There have been growing fears in recent months that the CCP might be considering an invasion of Taiwan, with CCP outlets becoming increasingly bellicose in their language toward Taiwan.

The Los Angeles Rams were granted access to the Chinese “international home marketing area” by the NFL.

The NFL announced Thursday that “18 teams have been granted access to 26 International Home Marketing Areas across eight different countries” starting in 2022, with the other seven countries being Australia, Brazil, Canada, Germany, Mexico, Spain, and the United Kingdom. The league added that “this ground-breaking, new initiative grants clubs access to international territories for marketing, fan engagement, and commercialization as part of an important, long-term, strategic effort to enable clubs to build their global brands while driving NFL fan growth internationally.”
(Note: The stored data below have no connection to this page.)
DFT results

HSE06@PBE predicts that an atomically thin sheet of rhombohedral Bi$_2$Te$_2$S [R$\bar{3}$m, no. 166] (N = 2 layers) has a theoretical smallest direct gap of 0.931 eV. When bulk Bi2Te2S (R-3m) is measured, the band gap is 0.22 eV (polycrystal, from the Seebeck coefficient against temperature).
HSE06@PBE predicts that a (11$\bar{2}$0)-oriented rhombohedral ZnCdTe$_2$ surface [R3m, no. 160] (film thickness 6.8 Å) has a theoretical smallest direct gap of 2.248 eV.
PBE+D3 gives the (111) surface of cuprite (dicopper oxide) (film thickness 9.8 Å) a theoretical smallest direct gap of 0.573 eV. As measured, bulk Cu2O (Pn-3m) has a band gap of 2.1 eV (direct).
HSE06@PBE gives a (001)-oriented slab of lithium bromide (LiBr) (~14 Å thick, outermost Li replaced by Ag) a theoretical smallest direct gap of 4.298 eV.
HSE06@PBE predicts that MoSeTe [P3m1] has a theoretical smallest direct gap of 1.211 eV.
HSE06@PBE predicts that a (100)-oriented monoclinic Ge$_4$S$_3$Se$_5$ surface [C2, no. 5] (film thickness 15.3 Å) has a theoretical smallest direct gap of 2.266 eV.
vdW-DF2 predicts that an atomically thin sheet of ε-indium monoselenide (1 monolayer) has a theoretical smallest direct gap of 1.726 eV. As measured, InSe (P-6m2) has an optical gap of 1.9 eV (film, 2 layers, 300 K, photoluminescence).
DFT-PBEsol predicts that a (11$\bar{2}$0)-oriented trigonal Zn$_2$SSe surface [P3m1, no. 156] (film thickness 7.8 Å) has a theoretical smallest direct gap of 2.419 eV.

The NFL did not respond to the Washington Examiner’s request for comment.

The owner of the Rams is Stan Kroenke, a billionaire businessman who owns Kroenke Sports & Entertainment, a holding company with ownership over other sports teams, including Arsenal Football Club, a London-based soccer team.

Arsenal stirred controversy when it distanced itself from comments made by one of its players, Mesut Ozil, who shared a tweet and an Instagram post in December 2019 condemning China’s treatment of the Muslim Uyghurs in Xinjiang.
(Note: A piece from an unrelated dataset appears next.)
crystal	symmetry	method	remark	MgZrTiO5–MgHfTiO5 mixing energy (Amm2 endmembers as reference) [meV atom⁻¹]
ordered MgHf0.5Zr0.5TiO5	Cm	r2SCANh	doubtful: it includes the strain energy of another functional's geometry	0.082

The Trump administration declared in January that the Chinese government was conducting genocide against the Uyghurs and other religious and ethnic minorities in western China, and the Biden administration said that genocide is ongoing.


Chinese state-run CCTV, the Premier League’s broadcast partner in China, responded to Ozil’s remarks by refusing to air an Arsenal match and then later refusing to say his name on the air when broadcasts resumed. Ozil contended that Arsenal continued to attempt to silence and punish him in private, which the soccer team denied.

ESPN also faced criticism in October 2019 when its broadcast showed a map of the PRC that also encompassed Taiwan and featured a version of the so-called nine-dash line — the CCP’s broad claims to disputed territories in the South China Sea.